The drinks, and Moby on my iPod, are putting me in the right mood to spend the next six hours unconscious, trying to make the flight as painless as possible. But before I drift off into the psychedelically colored cushions of the airplane's seats, I want to record the memories of the past three weeks that are bouncing around in my head.
The conference was scientifically sound and some of the talks positively inspiring. Unfortunately, the days were so crammed with talks that there wasn't nearly enough time for socializing, chatting and networking, which is undoubtedly the main point of going to a conference. Otherwise, one might just watch live casts or recordings on the internet and save a lot of money and travel time.
The road trip through Ontario and Québec was good, though not spectacular in any way. Montréal and Québec City are both charming, but the true beauty and appeal of Canada lie in its outdoors. Of those, we didn't see much. The day we had set aside for hiking was drowned by unseasonable rains.
It had also started off in a horrid motel, and the stark contrast between the tattered room and the breathtaking landscape beyond its soiled windows made me question my way of traveling which, over the last few years, has become more grown-up and mainstream and less concerned about saving every last little penny. After crossing over into the U.S. (and after visiting the spectacular, awesome, in one word, unmissable Niagara Falls), I found out what I've been missing.
I spent four days in the Adirondacks, a moutainous region in New York state covered with dense forests and dotted with countless beautiful lakes. First, I stayed with a couple I had befriended in Salt Lake. I hadn't seen them in more than four years, but sitting on the floating dock in front of their camp at Big Moose Lake with a cool Saranac Lake Ale in hand, there was an immediate and intimate connection, as if we did this every weekend.

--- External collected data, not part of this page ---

Estimates for ideal, clean interfaces

## P6$_3$/mmc V$_2$AlC(0001)/R3m InSe(0001)
ML-r²SCAN+rVV10 results
remark: this method failed a lab check: work of separation
work of separation: 1.99 J/m²

## P$\bar{4}$2$_1$c Pd$_4$S(110)/Fd$\bar{3}$m TiW(100) [bcc (100)]
ML-r²SCAN+rVV10 results
work of separation: 4.91 J/m²

## Pmmn Ag$_3$Sn(001)/R$\bar{3}$m LaCuO$_2$(01$\bar{1}$2)
ML-r²SCAN+rVV10 results
remark: this method failed a lab check: work of separation
work of separation: 0.76 J/m²

## P6$_3$/mmc Zr(10$\bar{1}$0)/Cmce Ga(111)
ML-r²SCAN+rVV10 results
work of separation: 3.34 J/m²

## P$\bar{3}$m1 MgO$_2$H$_2$(0001)/F$\bar{4}$3m AlAs(111)A
ML-r²SCAN+rVV10 results
work of separation: 0.4 J/m²

## Pm$\bar{3}$m HfIr$_3$(100)/Cmcm NiB(111)
ML-r²SCAN+rVV10 results
work of separation: 5.25 J/m²

## Pm$\bar{3}$m YMg(110)/P6$_3$/mmc Dy(10$\bar{1}$0)
ML-r²SCAN+rVV10 results
work of separation: 1.99 J/m²

## Pm$\bar{3}$n Mo$_3$Ge(100)/P6$_3$/mmc Co(10$\bar{1}$0)
ML-r²SCAN+rVV10 results
work of separation: 4.1 J/m²

## Pm$\bar{3}$m NiAl(110)/P6/mmm VB$_2$(10$\bar{1}$2)
ML-r²SCAN+rVV10 results
work of separation: 3.53 J/m²

## P6/mmm LaCu$_2$(0001)/Pnma Ni$_3$B(010)
ML-r²SCAN+rVV10 results
work of separation: 3.86 J/m²

## Fm$\bar{3}$m PbSe(110)/C2/m BaBiO$_3$(10$\bar{1}$)
ML-r²SCAN+rVV10 results
work of separation: 0.76 J/m²

## P-6m2 ZrTe(10-10) on Cmce FeSi2(201)
ML-r²SCAN+rVV10 results
remark: this method failed a lab check: work of separation
work of separation: 0.91 J/m²

## P$\bar{3}$m1 SiTe$_2$(0001)/P$\bar{6}$2m Pd$_2$Si(0001)
ML-r²SCAN+rVV10 results
work of separation: 1.36 J/m²

## P-6m2 WC(10-10) on P21/c As2S3(010)
ML-r²SCAN+rVV10 results
remark: this method failed a lab check: work of separation
work of separation: 0.7 J/m²

## P6$_3$/mcm Ti$_5$Si$_3$(10$\bar{1}$0)/I4/mmm In(110)
ML-r²SCAN+rVV10 results
work of separation: 2.65 J/m²

## R-3m Bi(0001) on P42/mnm CrO2(101)
ML-r²SCAN+rVV10 results
work of separation: 0.79 J/m²

## Im-3m Fe(110) on Pm-3m ZrRu(100)
ML-r²SCAN+rVV10 results
work of separation: 4.32 J/m²

## Fm$\bar{3}$m Pd(110)/F$\bar{4}$3m AlAs(110)
ML-r²SCAN+rVV10 results
remark: this method failed a lab check: work of separation
work of separation: 3.15 J/m²

## P6$_3$/mmc MnAs(10$\bar{1}$0)/P6$_3$/mmc Tc(10$\bar{1}$1)
ML-r²SCAN+rVV10 results
work of separation: 3.1 J/m²

## R32 Ni$_3$Se$_2$(11$\bar{2}$0)/Pm$\bar{3}$m LiTl(110)
ML-r²SCAN+rVV10 results
work of separation: 2.08 J/m²

## Pm-3m NbRh3(100) on Cmcm NiB(110)
ML-r²SCAN+rVV10 results
work of separation: 4.24 J/m²

## I-42m Cu2HgSiTe4(001) on P-4m2 InGaSb2(112) [zincblende (110)]
ML-r²SCAN+rVV10 results
work of separation: 0.39 J/m²

## Cmc21 Si2N2O(110) on P42/nmc HfO2(001)
ML-r²SCAN+rVV10 results
work of separation: 2.8 J/m²

## Fm$\bar{3}$m LiCl(100)/R$\bar{3}$c Ga$_2$O$_3$(01$\bar{1}$2)
ML-r²SCAN+rVV10 results
work of separation: 1.21 J/m²

## Pmmn TaNi$_3$(010)/P6$_3$/mmc Mg(10$\bar{1}$0)
ML-r²SCAN+rVV10 results
work of separation: 3.37 J/m²

## Pa-3 PdAs2(100) on Fm-3m Co2MnGa(100)
ML-r²SCAN+rVV10 results
work of separation: 2.92 J/m²

## Pmmn Cu$_3$Ge(001)/Cmcm YSi(010)
ML-r²SCAN+rVV10 results
work of separation: 2.62 J/m²

## I222 Ag$_2$BaSnS$_4$(100)/Pnma MoO$_3$(100)
ML-r²SCAN+rVV10 results
work of separation: 0.31 J/m²

## C2 Ni$_5$Ge$_3$(110)/Pm$\bar{3}$m HfIr$_3$(111)
ML-r²SCAN+rVV10 results
work of separation: 3.8 J/m²

## Ti-terminated Ti$_5$Si$_3$(0001) covered by Pd(111)
ML-r²SCAN+rVV10 results
remark: this method has passed no lab check, and failed one on pairs that react
work of separation: 4.66 J/m²

## Cc Ga$_2$Se$_3$(010)/P4$_2$/mnm MgF$_2$(100)
ML-r²SCAN+rVV10 results
work of separation: 0.23 J/m²

## Be(0001) on MoSi2(001) (molybdenum disilicide structure)
ML-r²SCAN+rVV10 results
remark: this method has passed no lab check, and failed one on pairs that react
work of separation: 2.43 J/m²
Estimated by a model fitted to DFT

Crystal, Space group, System, Theory, Fixed-charge binding energy for F_i(-1) + N_i(+2) → F_i–N_i(+1) [eV]
HfO2, Pca21, 1NN complex of interstitial N with an interstitial F atom, ML-predicted HSE06, 0.9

Estimated by a model fitted to DFT

{"formula": "monoclinic HfO2", "case": "Fe on Hf's site next to interstitial C", "xc": "surrogate HSE06", "remark": "shallow levels aren't counted", "thermodynamic charge transition level (+4/+3) from the valence band [eV]": 0.13}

The next morning, I was gently but firmly awoken at six to go canoe before the ripples of motorized traffic scarred the dark green mirror of the lake. We glided across the water in near silence, the soft splashes of two paddles the only audible sign of our presence. That was enough for a blue heron to get spooked from his place of nocturnal rest, but the loons didn't seem to mind too much.
From Big Moose Lake it was only a short two-hour drive to Lake Placid where I was to meet my graduate-school roommate of two years and his sister, both of whom I hadn't seen in years. Sean had booked a canvas cabin at the Adirondack Loj and promised to bring the mountain bike formerly owned by his wife.
It was the same bike I had ridden the day of their wedding, when I dismayed Sean with my verdict of wet east-coast roots that he thought would proof deadly to me, metaphorically speaking. Not much different from sand-covered slick-rock, I said, and gloated about all the fun I had while he prepared to get married. This bike is the best I've ever ridden and it helped me easily clear all the muddy trails, watery holes, two-foot drops, roots and leaves that we encountered this time around.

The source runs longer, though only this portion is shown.